Service providers don’t see the world the same way you do. That’s why your hard earned recurring commissions get cut off, and it’s why you need to understand how a service provider thinks and behaves to protect your own.
Patrick Oborn and I purchased an old master agency years ago. This master agency specialized in online sales of residential switched long distance. Long story short, we purchased the business to keep their subagents whole because we knew many of them sold services through Telarus and became our partners. Because the acquired company operates under a different name that’s unknown in the channel, we have anonymity and get to experience what most small partners do. Occasionally we receive a termination letter from a service provider like the one I received a few weeks weeks ago notifying us our recurring commissions would be canceled.

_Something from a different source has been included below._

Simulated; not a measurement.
{"formula": "Li2NpMo2O10", "space_group": "P-1", "property": "relaxed structure and formation energy", "method": {"name": "r²SCAN+U (U = 1 eV on Np and 2.7 eV on Mo)", "program": "dft", "known_error": "On 18 oxides and halides of Np and Pu in our tests, each left out of the fit of its elements' energies, it missed measured formation enthalpies by 0.04 eV per atom on average, but, partly against estimated enthalpies, it put some halides 0.05 to 0.27 too low."}, "notes": ["A learned potential took the relaxation's first steps, and DFT finished it. No distortion of lower symmetry was looked for, except any that an order of spins or orbitals brings, so the crystal may be unstable against one.", "The values with spin–orbit coupling rest on a further run, with no atom moved and the spins started along c. All the others leave it out.", "The hull is built from a list of measured and predicted phases of these elements, in the same method. Most of those were relaxed by a learned potential and then loosely by DFT, which in a few left the potential's cell as it was.", "The energies of the metals with a U, and of O₂, F₂ and Cl₂, each have a shift that is fitted to measured formation enthalpies.", "A label such as O1 counts that element's sites, in the structure's order.", "The formation energy is relative to bcc Li, Np's fitted energy, Mo's fitted energy and O₂'s fitted energy.", "Our list of phases has no other structure of this formula, so none was compared.", "The moments on neptunium are the spins alone, without the orbital moment, which opposes the spin and is usually as large or larger. The real moments on neptunium, and their order, may be quite different, or they may vanish.", "Neptunium has no stable isotope, so this crystal is radioactive.", "The formation energy isn't corrected for spin–orbit coupling.", "In our tests on NpO₂ and PuO₂, the gap in r²SCAN+U was 0.9 to 1.4 eV too narrow (against the measured gaps in McCleskey et al., J. Appl. Phys. 113, 013515, 2013).", "With spin–orbit coupling a gap in r²SCAN+U is usually too narrow, so it needn't be nearer the real one than the gap without.", "r²SCAN+U can choose the wrong magnetic order, or give one to a crystal that really has none."], "caution": "Some of these results are doubtful; see the notes after them.", "values": {"formation_energy_eV_per_atom": -2.336, "energy_above_hull_meV_per_atom": 0, "band_gap_eV": 2.27, "gap_is_direct": true, "least_direct_gap_eV": 2.27, "density_g_per_cm3": 4.44, "volume_Å3_per_atom": 15.04, "magnetic_order": "ferromagnetic", "kind_of_order_is_decided_in_this_method": false, "net_moment_μB_per_formula_unit": 1.0, "band_gap_with_spin_orbit_eV": 1.91, "dimensions_of_bonding": 3, "is_polar": false, "nearest_neighbours_Å": {"Mo–O": 1.75, "Np–O": 1.78, "Li–O": 2.0}, "neighbours": {"Li": "5 O at 2.00 to 2.19 Å [LiO₅ trigonal bipyramid]", "Np": "6 O (2 at 1.78, 2 at 2.25 and 2 at 2.26 Å, the nearest two 180° apart) [NpO₆ octahedron, uneven bonds]", "Mo": "4 O (2 at 1.75, 1 at 1.78 and 1 at 1.79 Å) [MoO₄ tetrahedron]", "O1 and O2": "1 Mo at 1.78 to 1.79 Å and 1 Np at 2.25 to 2.26 Å", "O3 and O4": "1 Mo at 1.75 Å and 2 Li at 2.00 to 2.19 Å", "O5": "1 Np at 1.78 Å and 1 Li at 2.06 Å"}, "shortest_distances_of_other_pairs_Å": {"Li–Li": 3.06, "Li–Mo": 3.34, "Li–Np": 3.58, "Np–Mo": 3.67}, "lowest_mixture_of_other_formulas": [{"formula": "NpMoO6", "space_group": "P2_1/c", "share_of_atoms": 0.533, "formation_energy_eV_per_atom": -2.399, "structure_is_by_analogy": true}, {"formula": "Li2MoO4", "space_group": "R-3", "share_of_atoms": 0.467, "formation_energy_eV_per_atom": -2.242, "structure_is_from": "the Materials Project"}], "energy_above_that_mixture_meV_per_atom": -10}, "structure": {"cell": {"a": 5.374, "b": 5.769, "c": 8.237, "alpha": 107.82, "beta": 100.82, "gamma": 104.45}, "sites": [["Li", "2i", 0.4748, 0.2148, 0.4281], ["Np", "1a", 0, 0, 0], ["Mo", "2i", 0.0819, 0.3459, 0.696], ["O", "2i", 0.0193, 0.6245, 0.8237], ["O", "2i", 0.2116, 0.207, 0.8462], ["O", "2i", 0.2209, 0.8754, 0.4558], ["O", "2i", 0.3066, 0.4359, 0.5807], ["O", "2i", 0.3067, 0.0555, 0.1561]], "relaxed_in": "r²SCAN+U (U = 1 eV on Np and 2.7 eV on Mo)", "before_relaxation": {"source": "a guess, made by putting other elements into another crystal's structure, and relaxing or resizing it with learned potentials", "space_group": "P-1", "cell": {"a": 5.398, "b": 5.828, "c": 8.162, "alpha": 107.94, "beta": 100.01, "gamma": 105.15}, "sites": [["Li", "2i", 0.4778, 0.2147, 0.4285], ["Np", "1a", 0, 0, 0], ["Mo", "2i", 0.0808, 0.3508, 0.6978], ["O", "2i", 0.0415, 0.6357, 0.8336], ["O", "2i", 0.2072, 0.2044, 0.8411], ["O", "2i", 0.2283, 0.8615, 0.446], ["O", "2i", 0.2943, 0.4259, 0.5701], ["O", "2i", 0.3112, 0.0771, 0.162]]}}, "notes_on_the_results": {"notes": ["The lowest orders that were compared lie within 1 meV per magnetic atom of each other, so in this method the crystal would order only below about 10 K, if at all, unless other pairs of spins couple more strongly.", "Through its 5 O, Li shares edges with 2 Li, and corners with 1 Np and 4 Mo. Through its 6 O, Np shares corners with 2 Li and 4 Mo. Through its 4 O, Mo shares corners with 4 Li and 2 Np.", "The magnetic order is undecided, since the lowest states are too close to rank with confidence.", "The gap depends on the order: in r²SCAN+U and on the same k-points, another state, with opposed spins and no net moment, has a gap that is 0.09 eV wider.", "Occupations of the f and d shells' natural orbitals, out of 1 for each spin, with U = 2.7 eV on Mo and 1 eV on Np: Np, majority 1.00, 0.62, 0.28, 0.27, 0.13, 0.11, 0.05 and minority 0.58, 0.25, 0.24, 0.10, 0.09, 0.05, 0.00; Mo, 0.41, 0.40, 0.39, 0.38 × 2 in both spins. These 5f orbitals are found without spin–orbit coupling, which would mix them, so the real states are combinations of them.", "The electrons with a U may settle in several states, and this is the lowest that a search found in this cell.", "The band gap is direct, at the zone-boundary point k = (0, 0, 0.5). Both edges of the gap belong to the majority spin. Here k is in the reciprocal axes of the conventional cell."]}, "run_times": {"relaxation_and_ground_state": ["The learned potential PET-OMat, first guess at the structure, which DFT may not use (15 atoms): 13 s on 4 vCPUs (AMD EPYC).", "r²SCAN+U single point, 14 runs (spin-polarised): from 10 s (15 atoms, 48 k-points, light settings) to 90 s (15 atoms, 192 k-points) on 16 vCPUs, summing to 8.0 min.", "r²SCAN+U single point, 6 runs (15 atoms, light settings): from 27 s (36 k-points, spin-polarised) to 51 s (40 k-points, spin-polarised) on 4 vCPUs, summing to 3.8 min.", "r²SCAN+U search for the lowest filling of the orbitals, 2 runs (15 atoms, 18 k-points, spin-polarised, light settings): 25 to 31 s each on 4 vCPUs (Intel Xeon).", "r²SCAN+U relaxation (15 atoms, 48 k-points, spin-polarised, 13 steps): 2.1 min on 16 vCPUs (AMD EPYC).", "r²SCAN+U single point with band energies, 3 runs (15 atoms, spin-polarised): from 11 s (36 k-points, bands at 17 k-points) to 58 s (192 k-points, bands at 184 k-points) on 16 vCPUs, summing to 96 s.", "r²SCAN+U+SOC single point with band energies, 2 runs (15 atoms, 36 k-points): 42 s (bands at 17 k-points) and 5.3 min (with a search for the band edges over many further k-points) on 16 vCPUs (AMD EPYC).", "Together these used 5.0 vCPU-hours."]}}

Consequences of Cancelled Recurring Commissions
Commission cancellation can be devastating to a partner who has placed a significant amount of business through a provider. Partners are paid nothing for their efforts and work for years before they can fully replace a salary. Canceled recurring commissions can mean the partner must abandon their business because they can’t replace the canceled revenue quickly enough. Larger partners don’t face as dire a consequence, but their investment in sales will not be recouped, and they may have to lay off staff or reduce expenses in other ways.

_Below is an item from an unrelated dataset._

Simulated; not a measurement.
{"formula": "Fe2GeSi", "space_group": "P4/mmm", "property": "relaxed structure and formation energy", "method": {"name": "r²SCAN", "program": "dft", "known_error": "On alloys and other crystals with few anions or none in our tests, it missed measured formation enthalpies by 0.05 eV per atom and volumes by 1.5% on average. Its competing phases and elements may have used one too. Put on one zero, their energies agreed within 0.13 meV per atom in nine of ten, but about one magnetic run in fifty ended in another state."}, "notes": ["A learned potential took the relaxation's first steps, and DFT finished it. No distortion of lower symmetry was looked for, except any that an order of spins or orbitals brings, so the crystal may be unstable against one.", "The hull is built from a list of measured and predicted phases of these elements, in the same method. Most of those were relaxed by a learned potential and then loosely by DFT, which in a few left the potential's cell as it was.", "In our tests the cohesive energies of 22 transition metals missed by 0.4 eV per atom on average, and a compound carries its elements' errors in proportion.", "The states at the Fermi level are averaged over about 0.1 eV.", "Our list of phases has no other structure of this formula, so none was compared.", "r²SCAN puts the magnetic metals Cr, Fe and Co too low in energy beside many of their compounds, so one that has been made can seem unstable, most of all where that element is among its competing phases. In our tests, the formation energies of CoSb, Co₂P, Zr₂Co, HfCo₂, FeGe, FeSi and Cr₃Si lay about 0.1 to 0.2 eV per atom above measured ones, but those of Pt's alloys with Cr or Fe (CrPt₃, FePt, FePt₃ and Fe₃Pt) lay about as far below.", "This is the lowest state found from 18 collinear starts."], "structure": {"cell": {"a": 2.789, "c": 5.61}, "sites": [["Fe", "2g", 0, 0, 0.2593], ["Ge", "1c", 0.5, 0.5, 0], ["Si", "1d", 0.5, 0.5, 0.5]], "relaxed_in": "r²SCAN", "before_relaxation": {"source": "a calculated one from the Alexandria database", "space_group": "P4/mmm", "cell": {"a": 2.822, "c": 5.69}, "sites": [["Fe", "2g", 0, 0, 0.2607], ["Ge", "1c", 0.5, 0.5, 0], ["Si", "1d", 0.5, 0.5, 0.5]]}}, "values": {"formation_energy_eV_per_atom": 0.054, "energy_above_hull_meV_per_atom": 231, "cohesive_energy_eV_per_atom": 4.42, "band_gap_eV": 0.0, "states_at_fermi_level_per_eV_per_atom": 0.11, "unenhanced_sommerfeld_coefficient_mJ_per_K2_per_mol_of_atoms": 0.25, "density_g_per_cm3": 8.08, "volume_Å3_per_atom": 10.91, "magnetic_order": "none", "dimensions_of_bonding": 3, "is_polar": false, "nearest_neighbours_Å": {"Fe–Si": 2.39, "Fe–Ge": 2.45}, "neighbours": {"Fe": "4 Si at 2.39 Å, 4 Ge at 2.45 Å and 6 Fe (1 at 2.70, 4 at 2.79 and 1 at 2.91 Å)", "Ge": "8 Fe at 2.45 Å, 4 Ge at 2.79 Å and 2 Si at 2.80 Å", "Si": "8 Fe at 2.39 Å, 4 Si at 2.79 Å and 2 Ge at 2.80 Å"}, "lowest_mixture_of_other_formulas": [{"formula": "Fe3Si", "space_group": "Pm-3n", "share_of_atoms": 0.5, "formation_energy_eV_per_atom": -0.217, "structure_is_from": "our own calculations"}, {"formula": "FeSi", "space_group": "P2_13", "share_of_atoms": 0.25, "formation_energy_eV_per_atom": -0.276, "structure_is_from": "the Materials Project"}, {"formula": "Ge", "share_of_atoms": 0.25}], "energy_above_that_mixture_meV_per_atom": 231}, "notes_on_the_results": {"notes": ["The formation energy is relative to ferromagnetic bcc Fe, diamond Ge and diamond Si.", "The Fe₃Si in the mixture lies 15 meV per atom below a measured form, which is in space group Fm-3m (COD 9015475).", "Its electrons could fill whole bands, but these overlap the next by at least 0.75 eV."]}, "run_times": {"relaxation_and_ground_state": ["The learned potential PET-OMat, first guess at the structure, which DFT may not use (4 atoms): 11 s on 4 vCPUs (AMD EPYC).", "r²SCAN single point, 25 runs: from 5 s (4 atoms, 980 k-points, light settings) to 26 s (8 atoms, 500 k-points, spin-polarised, light settings) on 4 vCPUs (AMD EPYC), summing to 4.6 min.", "r²SCAN single point, 2 runs (8 atoms, 2,304 k-points, spin-polarised): 15 to 19 s each on 16 vCPUs (AMD EPYC).", "r²SCAN relaxation (4 atoms, 968 k-points, 6 steps): 11 s on 4 vCPUs (AMD EPYC).", "r²SCAN relaxation, 6 runs: from 10 s (4 atoms, 4,624 k-points, 5 steps) to 21 s (8 atoms, 972 k-points, spin-polarised, 7 steps) on 16 vCPUs (AMD EPYC), summing to 84 s.", "r²SCAN single point with band energies, 3 runs (4 atoms, 968 k-points): from 8 s (bands at 61 k-points) to 9 s (bands at 423 k-points) on 4 vCPUs (AMD EPYC), summing to 25 s.", "r²SCAN single point with band energies (4 atoms, 968 k-points, bands at 1,345 k-points): 8 s on 16 vCPUs (AMD EPYC).", "Together these used 55 vCPU-minutes."]}}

Upon receiving the cancellation letter, I called the provider. I spoke to the executive responsible for the cancellation, and he explained they did not cancel it, just reduced it to one percent (effective cancellation). I explained to him we would challenge this, and he was unfazed. It appeared we would have to litigate to enforce the agreement.
My next call was to one of the owners of the provider. When I explained what had happened, he apologized, said the letter was an error, and the executive was only following instructions.
Why the difference in the responses?
The owner knew Patrick and I own Telarus and was hopeful they would eventually be a provider for Telarus. It was the potential of future sales that made the difference in the reaction.
Thinking Like a Provider
Sales partners view each commission as being attached to an account the provider would not have gained but for the efforts of the partner and that account funds the commission being paid each month. This is reasonable. However, this is not how a provider views commission. A channel program is judged, like any business unit, on revenue, expense, and profit. Recurring commissions are an expense to be scrutinized. Is the expense producing more revenue or can it be minimized? Channel professionals understand the partner perspective and often share it, but the channel needs funding internally and must justify their business unit to the larger organization which means minimize expense and maximize profit.
The Best Protection
Expenses are justified when those expenses produce more revenue. This is why the commission cancellation letter I received was waived with a phone call. You can receive that type of treatment, as well. Here are three ways to protect your commission listed in order of effectiveness.
Manage the customer lifecycle. One of the ways channel leaders justify the commission expense is by demonstrating sales made by partners have longer lifespans. If you manage your customer lifecycle and continue to renew and upset your customers, a provider can easily justify the ongoing commission paid to you. That expense creates more revenue for the provider, and this is the most effective way to protect commissions.
Align with a master agent. You might have a good number of sales today, but what happens when the market changes and there are no potential future sales from you to the provider? Master Agencies are required to grow revenue year-over-year, which is a protection to your commission should your business change sales patterns or, what’s more likely, the provider you sold faithfully fails to keep their offerings up with the market.
Sign favorable agreements. Every relationship starts with hugs and kisses, but when sales slow down, your commission is at risk. A strong agreement is a big help in dissuading a supplier from cutting off commission. It is not a perfect protection, though, because a provider in a period of sales decline , will weigh the cost of paying ongoing commission against the risk that you have the resources to fight for your commissions. This is exactly what happened in my example above.
After all the work you’ve done to build your business, what are you doing to protect your recurring commissions?